Leading article: A good day for international justice
This is good news for, and from, the Balkans, even if many Croats don't see it that way and are taking to the streets. To them, the man who spearheaded the 1995 drive to crush the Serb rebellion in the Krajina region was a hero - end of story. They are not interested in discussing whether Operation Storm needed to involve killing hundreds of Serb civilians and expelling thousands from their homes.
There will always be Serbs, Croats, Bosnians and Kosovars with that tunnel vision. But in time, most Croats will come to see that the arrest has lifted a Sword of Damocles over their country, for although Brusselsopened accession talks in October with Croatia after Ms Del Ponte declared Croatia was co-operating with the tribunal, Zagreb got only an orange light. While the country's last major war crimes suspect remained at large, the accession process could have ground to a halt at any stage - and probably would have done. With Gotovina in custody, that scenario disappears.

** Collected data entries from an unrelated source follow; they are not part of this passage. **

* Rh in Fm3̄m, randomly distributed B interstitials, defect-to-lattice-site ratio 5.8:100, frozen ions, orientationally averaged: r2SCAN + Kubo-Greenwood on PBEsol geometries (remark: not checked against measurements) residual (zero-temperature) resistivity 8.2 μΩ·cm, residual resistivity per unit defect concentration 1.4 μΩ cm per % of sites
* Ru₂Al₃ in I4/mmm, randomly located aluminum vacancy defects (V_Al), c = 6.0/100 per lattice site, or 10% relative to Al sites only, static ions, directional average: LDA + Kubo-Greenwood on PBEsol geometries (remark: not checked against measurements) residual (zero-temperature) resistivity 91.2 μΩ·cm, residual resistivity per unit defect concentration 15 μΩ cm per % of sites
* NiSi in Pnma, randomly distributed O interstitials, defect-to-lattice-site ratio 3.1:100, frozen ions, orientationally averaged: LDA + Kubo-Greenwood on PBEsol geometries (remark: not checked against measurements; a cell changed shape, which a film might not allow) residual (zero-temperature) resistivity 52.6 μΩ·cm, residual resistivity per unit defect concentration 17 μΩ cm per % of sites
* CuAl2 in I4/mcm, antisite disorder, long-range order parameter -0.01, where 1 is ordered and 0 random, atoms at rest, averaged over directions: PBEsol + Kubo-Greenwood (remark: not checked against measurements; the lattice partly rebuilt itself on relaxing; a cell changed shape, which a film might not allow) residual (zero-temperature) resistivity 43.2 μΩ·cm
* TiSi₂ in Cmcm, randomly distributed O interstitials, defect-to-lattice-site ratio 3.0:100, frozen ions, orientationally averaged: LDA + Kubo-Greenwood on PBEsol geometries (remark: not checked against measurements) residual (zero-temperature) resistivity 89.3 μΩ·cm, residual resistivity per unit defect concentration 29 μΩ cm per % of sites
* W in Im3̄m, randomly distributed N interstitials, defect-to-lattice-site ratio 12.0:100, frozen ions, orientationally averaged: PBEsol + Kubo-Greenwood (remark: not checked against measurements; spin-orbit coupling, which is left out, would probably raise it) residual (zero-temperature) resistivity 63.0 μΩ·cm, residual resistivity per unit defect concentration 5.2 μΩ cm per % of sites
* NiSi₂ in Fm3̄m, randomly located silicon vacancy defects (V_Si), c = 5.8/100 per lattice site, or 9% relative to Si sites only, static ions, directional average: PBEsol + Kubo-Greenwood (remark: not checked against measurements) residual (zero-temperature) resistivity 73.9 μΩ·cm, residual resistivity per unit defect concentration 13 μΩ cm per % of sites
* ScAl in Pm3̄m, randomly located scandium vacancy defects (V_Sc), c = 6.1/100 per lattice site, or 12% relative to Sc sites only, static ions, directional average: PBEsol + Kubo-Greenwood (remark: not checked against measurements) residual (zero-temperature) resistivity 100 μΩ·cm, residual resistivity per unit defect concentration 16 μΩ cm per % of sites
* ZrN in Fm3̄m, randomly distributed substitutional Cl on N sites, c = 12.0/100 per lattice site, or 24% relative to N sites only, static ions, directional average: LDA + Kubo-Greenwood on PBEsol geometries (remark: not checked against measurements) residual (zero-temperature) resistivity 76.7 μΩ·cm, residual resistivity per unit defect concentration 6.4 μΩ cm per % of sites
* amorphous ScSi, melt-quenched, atoms at rest: r2SCAN + Kubo-Greenwood on PBEsol geometries (remark: this method missed its lab check on glasses; a learned potential made the glass) residual electrical resistivity ρ_res 239 μΩ·cm
* TaSi₂ in P6₂22, randomly located tantalum vacancy defects (V_Ta), c = 3.2/100 per lattice site, or 10% relative to Ta sites only, static ions, directional average: LDA + Kubo-Greenwood on PBEsol geometries (remark: not checked against measurements) residual (zero-temperature) resistivity 145 μΩ·cm, residual resistivity per unit defect concentration 46 μΩ cm per % of sites
* Al₃Nb in I4/mmm, randomly distributed O interstitials, D0_22 phase, defect concentration 6.2 per 100 lattice sites, no lattice vibrations, isotropic average: PBEsol + Kubo-Greenwood (remark: not checked against measurements; over 15% unsure, as the sampled cells differ; the extrapolation to zero broadening is over 20% unsure; the cells have too few levels near the Fermi level for a sure extrapolation; the true value may be far higher, owing to localization; the host has few or slow carriers, so it may be off severalfold) residual (zero-temperature) resistivity 426 μΩ·cm, residual resistivity per unit defect concentration 68 μΩ cm per % of sites
* RuSi in Pm3̄m, randomly located silicon vacancy defects (V_Si), c = 11.8/100 per lattice site, or 24% relative to Si sites only, static ions, directional average: LDA + Kubo-Greenwood on PBEsol geometries (remark: not checked against measurements) residual (zero-temperature) resistivity 61.4 μΩ·cm, residual resistivity per unit defect concentration 5.2 μΩ cm per % of sites
* amorphous-phase RhSi, melt-quenched, frozen ions: r2SCAN + Kubo-Greenwood on PBEsol geometries (remark: this method missed its lab check on glasses; the true value may be far higher, owing to localization; not fully relaxed; a learned potential made the glass) residual electrical resistivity ρ_res 328 μΩ·cm
* AuAl₂ in Fm3̄m, randomly distributed substitutional Au on Al sites, c = 5.8/100 per lattice site, or 9% relative to Al sites only, static ions, directional average: LDA + Kubo-Greenwood on PBEsol geometries (remark: not checked against measurements; spin-orbit coupling, which is left out, would probably raise it) residual (zero-temperature) resistivity 17.1 μΩ·cm, residual resistivity per unit defect concentration 2.9 μΩ cm per % of sites
* Ni₂Al₃ in P3̄m1, randomly located aluminum vacancy defects (V_Al), c = 12.0/100 per lattice site, or 20% relative to Al sites only, static ions, directional average: PBEsol + Kubo-Greenwood (remark: not checked against measurements; the lattice partly rebuilt itself on relaxing; a cell changed shape, which a film might not allow) residual (zero-temperature) resistivity 65.0 μΩ·cm, residual resistivity per unit defect concentration 5.4 μΩ cm per % of sites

But Gotovina's arrest has wider implications for the region, too, mainly as it will ratchet up pressure on Serbia to deliver its own last big fugitives - Radovan Karadzic and Ratko Mladic - whose roll call of atrocities makes Gotovina's alleged crimes pale in comparison.
Like Zagreb, Belgrade has claimed it has no idea where its suspects are hiding. In reality, the security services in both countries, out of control and operating to an independent agenda, have actively shielded suspects. In Croatia, the government finally grasped this nettle, and the imposition of effective control led to the tip-off that ended with Wednesday's arrest. The Serbs now need to tackle their own rogue security services if they are to get anywhere with locating their wanted men.
If that were to happen, and Messrs Mladic and Karadzic were to go to The Hague, it would mark an impressive conclusion to the tribunal's work. When it started work in 1993, the court was widely ridiculed. Since then, it has indicted 161 people, including the president of Serbia and the prime minister of Kosovo, and been far more successful in forcing all the components of the former Yugoslavia to hand over their leading suspects than anyone once imagined. Last week, only seven suspects remained at large. Now that there are only six, Ms Del Ponte is entitled to feel a degree of satisfaction. No, it is not mission accomplished. But it is getting there.